The claim about people in the Middle East is not advanced by those who do advance it on the grounds that men and women of their race haven’t the capacity to handle democracy. Few if any attribute their supposed inability to race. If there is anything to the skepticism about those in the Middle East and elsewhere managing to live under a democratic polity, it has to do with something entirely different.
Before continuing, it is worthwhile to mention that all the talk about democracy by members of the Bush team is too loose. Simple, unqualified democracy is not a just system of politics. It is no accident that from Socrates to the American Founders many wise and prudent political thinkers had doubts about democracy per se. For what is so wonderful, or just, about a system that simply places the majority in a position of superiority, with the minority subordinate to it? If that majority is wrong, why does it matter that it is more numerous than those in the minority?
In fact, the only kind of democracy that deserves support is the classical liberal variety, one strictly limited by the individual rights of the citizenry to their lives, liberties, property, religious worship, etc. Any democracy not so limited is no better than a dictatorship or tyranny by one individual or a small group. Possibly, agreement among members of a majority would be more difficult to achieve if they were all wrong, although 50 million Frenchman can be, as the old saying goes!
But let’s get back to Secretary Rice and her bad analogy. It is perfectly reasonable to hold that some people have chosen ideas and ideals to live by that are incompatible with any kind of democratic government, liberal or not. We certainly know of people who chose to place themselves into subservience—the followers of cult leader Jim Jones come to mind, or of the Reverend Moon, or other powerful leaders of religious and other organizations. The majority of Germans gave Adolph Hitler absolute power and thereby rejected democracy out of conviction, not because of some innate inability.

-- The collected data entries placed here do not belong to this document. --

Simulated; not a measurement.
{"formula": "Na2SiO2(OH)2·4H2O", "space_group": "P-1", "property": "self-trapping of a carrier as a small polaron", "of": {"carrier": "electron"}, "method": {"name": "r²SCAN+rVV10 supercell at one k-point, searched from several distortions in PBEsol, with the carrier's self-interaction avoided by taking its energy from an orbital of the distorted, neutral cell and its forces from a run with a twentieth of it", "program": "VASP 6.6.1, with our DFT code for the permittivities", "known_error": "In 34 cases in oxides and halides, of which only three were free holes, it agreed with measurement on whether a carrier traps itself."}, "notes": ["A starting distortion around a single atom was calculated for Na, and for no other element.", "Only a few of the crystal's bonds and sites were distorted, so a trap elsewhere isn't ruled out.", "The remaining notes are on the crystal's structure and ground state.", "The gap in r²SCAN+rVV10 is typically 20 to 30% too narrow, by our tests."], "structure": {"cell": {"a": 6.593, "b": 7.843, "c": 8.425, "alpha": 108.71, "beta": 98.05, "gamma": 105.1}, "sites": [["Na", "2i", 0.129, 0.3133, 0.1612], ["Na", "2i", 0.3168, 0.5429, 0.6502], ["H", "2i", 0.0062, 0.8437, 0.2143], ["H", "2i", 0.0703, 0.7697, 0.5797], ["H", "2i", 0.1395, 0.1671, 0.4131], ["H", "2i", 0.1533, 0.469, 0.8915], ["H", "2i", 0.2488, 0.1908, 0.8454], ["H", "2i", 0.2821, 0.9181, 0.4399], ["H", "2i", 0.2912, 0.6869, 0.9879], ["H", "2i", 0.3846, 0.6795, 0.4051], ["H", "2i", 0.422, 0.139, 0.0422], ["H", "2i", 0.4586, 0.68, 0.2385], ["Si", "2i", 0.4699, 0.0359, 0.2667], ["O", "2i", 0.0868, 0.2745, 0.4215], ["O", "2i", 0.1286, 0.2398, 0.8729], ["O", "2i", 0.1722, 0.5959, 0.8868], ["O", "2i", 0.2598, 0.9761, 0.3511], ["O", "2i", 0.3254, 0.8167, 0.5766], ["O", "2i", 0.3847, 0.1541, 0.1551], ["O", "2i", 0.4198, 0.5964, 0.3032], ["O", "2i", 0.4876, 0.1483, 0.857]], "relaxed_in": "r²SCAN+rVV10", "starting_structure": "a calculated one from the Materials Project"}, "values": {"trapping_energy_eV": 0.0}, "ground_state": {"method": "r²SCAN+rVV10", "program": "our DFT code", "energy_above_hull_meV_per_atom": 3, "magnetic_order": "none"}, "notes_on_the_results": {"notes": ["The supercell has 126 atoms, and its images lie 9.5 Å apart. In that cell, at one mean-value k-point, away from Γ, VASP relaxed three starting distortions with PBEsol, in which none bound the electron, and then the likeliest of them with r²SCAN+rVV10. In r²SCAN+rVV10, at that k-point, the undistorted cell's lowest empty orbital is 69% on O, 16% on Na and 11% on H, counting only what lies within spheres about the atoms, which would miss much of it if it is s-like.", "No self-trapped electron was found. From the likeliest starting structure it spread too far to count as localised in both functionals, even when the forces that it exerts on the atoms were artificially increased. So the trapping energy is given as 0. A large polaron, wider than the cell, isn't ruled out."]}, "run_times": {"this_property": ["Our DFT code, r²SCAN single point, 2 runs (42 atoms): 7 s (36 k-points) and 17 s (120 k-points) on 16 vCPUs (AMD EPYC).", "Our DFT code, r²SCAN single point with band energies, 2 runs (42 atoms, 36 k-points): 11 s (bands at 30 k-points) and 21 s (bands at 145 k-points) on 16 vCPUs (AMD EPYC).", "Our DFT code, r²SCAN DFPT Γ-point phonons, permittivity and Born charges with their ground state (42 atoms, 36 k-points, further k-points of its own for the field's response): 87 s on 16 vCPUs (AMD EPYC)."]}}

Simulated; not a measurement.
{"formula": "Ta3Rh", "space_group": "P4/mmm", "property": "Bader charges", "method": {"name": "r²SCAN, with Bader's analysis of the density", "program": "our DFT code", "known_error": "In our tests on over 100 crystals, our DFT code's and VASP's mean charges of an element differed by 0.01 e in the median, and by about 0.3 e at most, in perchlorates, where our DFT code's match a calculation with all the electrons."}, "notes": ["Sites are numbered by element in the order of the structure's list, and are given only where an element's atoms differ by 0.05 e or more.", "A Bader charge is not an oxidation state: in a salt it's usually smaller, and in an alloy it also counts how the atoms share the space.", "Our own script averages the atoms' charges, and gives any maximum of the density on a bond between two like atoms of a non-metal or metalloid to those atoms.", "Electrons between the atoms, as in an electride, count as an atom's unless the density has a maximum there.", "The values leave out spin–orbit coupling."], "caution": "The crystal's structure or ground state is in some doubt; see the notes after the results.", "structure": {"cell": {"a": 3.245, "c": 6.416}, "sites": [["Ta", "1a", 0, 0, 0], ["Ta", "2h", 0.5, 0.5, 0.2545], ["Rh", "1b", 0, 0, 0.5]], "relaxed_in": "r²SCAN", "starting_structure": "a calculated one from the Alexandria database"}, "values": {"mean_charges_e": {"Ta": 0.43, "Rh": -1.3}, "charges_of_unlike_sites_e": {"Ta1": 0.08, "Ta2": 0.61}, "mean_basin_volumes_Å3": {"Ta": 16.2, "Rh": 19.1}}, "ground_state": {"method": "r²SCAN", "program": "our DFT code", "energy_above_hull_meV_per_atom": 75, "magnetic_order": "none"}, "notes_on_the_results": {"notes": ["The remaining notes are on the crystal's structure and ground state.", "The crystal lies 75 meV per atom above another structure of this formula, one built by analogy with a form of Nb₃Rh, in space group Pm-3n."]}, "run_times": {"this_property": ["Our DFT code, r²SCAN single point with Bader charges (4 atoms, 3,150 k-points): 42 s on 4 vCPUs (Intel Xeon)."]}}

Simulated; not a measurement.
{"formula": "WPd12Ga3", "space_group": "P4/mmm", "property": "optical response and colour of a metal", "method": {"name": "r²SCAN", "program": "dft", "known_error": "In our tests on 21 metals, its reflectance near 633 nm missed the measured one by 4 percentage points in the median, but by 19 to 28 in copper, TiN and AuAl₂, and in an earlier test by 38 in VN."}, "notes": ["The spectrum is that of independent particles, without local fields or spin–orbit coupling. The free electrons' damping isn't calculated, but taken as 0.1 eV. The transitions between bands are smeared by 0.1 eV, and their lifetimes, which would smooth peaks and dips, are left out.", "A reflectance is a flat surface's at normal incidence, and the colour is that of its mirror reflection in daylight. They and ε are means over polarisations. The film is free-standing and has that mean ε, and the sunlight is AM1.5G. The sphere is far smaller than the wavelength, and a value for a range is a mean over photon energy.", "The lowest plasmon is taken as the first energy at which ε₁ rises through zero with an ε₂ under 2, or under 5 if that zero is sharp."], "structure": {"cell": {"a": 3.885, "c": 15.628}, "sites": [["W", "1a", 0, 0, 0], ["Pd", "1c", 0.5, 0.5, 0], ["Pd", "1d", 0.5, 0.5, 0.5], ["Pd", "2h", 0.5, 0.5, 0.2474], ["Pd", "4i", 0, 0.5, 0.121], ["Pd", "4i", 0, 0.5, 0.3751], ["Ga", "1b", 0, 0, 0.5], ["Ga", "2g", 0, 0, 0.2604]], "relaxed_in": "r²SCAN", "starting_structure": "a calculated one from the Alexandria database"}, "values": {"unscreened_plasma_energy_of_free_electrons_eV": 2.67, "least_unscreened_plasma_energy_over_polarisations_eV": 1.7, "polarisation_of_plasmon_and_onset": "across c", "lowest_plasmon_eV": null, "interband_onset_eV": null, "reflectance_percent": {"450 nm": 62, "550 nm": 61, "633 nm": 65, "650 nm": 65}, "permittivity_at_633_nm": {"ε1": -6.0, "ε2": 35}, "interband_ε2": {"0.5 eV": 52, "0.75 eV": 48, "1 eV": 45, "1.25 eV": 45, "1.5 eV": 43, "2 eV": 33, "3 eV": 18, "5 eV": 6.3}, "plasmonic_quality_−ε1/ε2_at_633_nm": 0.17, "colour_CIELAB": {"L*": 83, "a*": 3, "b*": 0, "C*": 3}, "sunlight_absorbed_by_an_opaque_piece_percent": 37, "daylight_through_a_10_nm_film_percent": 15, "width_of_hyperbolic_range_eV": 0.0, "absorption_of_a_small_sphere_in_water_um2_per_um3": {"400 to 700 nm": 11, "700 to 1350 nm": 2.9}, "mean_interband_ε2_from_800_to_2500_nm": 46}, "ground_state": {"method": "r²SCAN", "program": "dft", "energy_above_hull_meV_per_atom": 40, "magnetic_order": "none"}, "notes_on_the_results": {"notes": ["The free electrons' plasma energy is 2.67 eV (3.0 across c and 1.7 along c). The plasmon is given for light polarised across c, where the crystal conducts best. That polarisation's ε₁ first rises through zero at 0.45 eV, but with an ε₂ of 73 that is too damped to count as a plasmon. That polarisation has no plasmon up to 24 eV.", "For light polarised across c, the ε₂ of the transitions between bands is already over 1 at 0.3 eV, the lowest energy that is looked at, so no onset is given.", "At 633 nm, depending on the polarisation, it reflects 66% across c and 63% along c, a contrast of 3 points.", "The absorption of a small sphere of it in water has no strong, clear peak between 0.5 and 5 eV, but rises to 82 μm² per μm³ by 5 eV. The sphere's plasmon needs ε₁ near −3.5 and a small ε₂.", "From 2.21 eV to 2.45 eV, ε₁ is negative for one polarisation and positive for another, and that is the widest of several such stretches. But to count as hyperbolic it has to be larger in size than ε₂ in both, and no such range is 0.05 eV wide. Within that stretch it comes nearest at 2.32 eV, where ε is −6.2 + 24i across c and 2.4 + 26i along c."]}, "run_times": {"this_property": ["r²SCAN single point with independent-particle optics (16 atoms, 256 k-points, 128-point k-mesh for the optics, 273 bands, k·p interpolation between the k-points): 7.2 min on 4 vCPUs (Intel Xeon)."]}}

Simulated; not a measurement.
{"formula": "SrSnS2", "space_group": "P4/mmm", "property": "spin–orbit splittings at the band edges", "method": {"name": "r²SCAN with spin–orbit coupling", "program": "dft", "known_error": "In our tests on 11 semiconductors with no atom heavier than tellurium, r²SCAN's split-off energies were typically 5% under the measured ones (in Carrier and Wei, arXiv:cond-mat/0403409), while its gaps are usually too narrow, and its spin splittings have had only one test against measurement (Sakano et al., arXiv:1205.3005)."}, "notes": ["The bands, and so the gap, were made self-consistent with spin–orbit coupling, with no atom moved."], "caution": "The crystal's structure or ground state is in some doubt; see the notes after the results.", "structure": {"cell": {"a": 4.177, "c": 5.902}, "sites": [["Sr", "1a", 0, 0, 0], ["Sn", "1d", 0.5, 0.5, 0.5], ["S", "1b", 0, 0, 0.5], ["S", "1c", 0.5, 0.5, 0]], "relaxed_in": "r²SCAN+rVV10", "starting_structure": "a calculated one from the Open Quantum Materials Database"}, "values": {"r²SCAN_gap_without_the_coupling_eV": 0.09, "r²SCAN_gap_with_the_coupling_eV": 0.0}, "ground_state": {"method": "r²SCAN+rVV10", "program": "dft", "energy_above_hull_meV_per_atom": 51, "magnetic_order": "none"}, "notes_on_the_results": {"notes": ["With the coupling any gap is under 0.05 eV in this functional, so there are no band edges to tell of.", "HSE06 with the coupling keeps a gap, of 0.17 eV.", "The remaining notes are on the crystal's structure and ground state.", "The crystal lies 51 meV per atom above another structure of this formula, one built by analogy with a form of BaSnS₂, in space group P2_1/c.", "In r²SCAN+rVV10, a gap as narrow as this crystal's is often half the real one, or less."]}, "run_times": {"this_property": ["r²SCAN single point, 2 runs (4 atoms): 4 s (96 k-points) and 5 s (392 k-points) on 4 vCPUs (AMD EPYC).", "r²SCAN single point with band energies, 3 runs (4 atoms, 216 k-points): from 5 s (bands at 12 k-points) to 7 s (bands at 140 k-points) on 4 vCPUs (AMD EPYC), summing to 17 s.", "r²SCAN+SOC single point with band energies (4 atoms, 150 k-points, with a search for the band edges over many further k-points): 7 s on 16 vCPUs (AMD EPYC).", "Together these used 3.6 vCPU-minutes."]}}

Many who have been examining President Bush’s drive to bring democracy to the Middle East—and indeed the entire notion, beginning with President Woodrow Wilson, to spread democracy across the world—dispute the idea not because they are racists who think people over there haven’t got it in them to act democratically. No. The skepticism comes from the observation of a very long history of people either having freely rejected democracy or having voluntarily placed themselves under the rule of others they deem wiser and more virtuous than themselves. Or because they are too severely controlled by some elite or clergy.
Wherever a situation like this prevails, for whatever psychological, philosophical, religious, or other reasons, it is not unreasonable—and certainly not racist—to be doubtful that America can turn the place into a functioning democracy, especially via military force.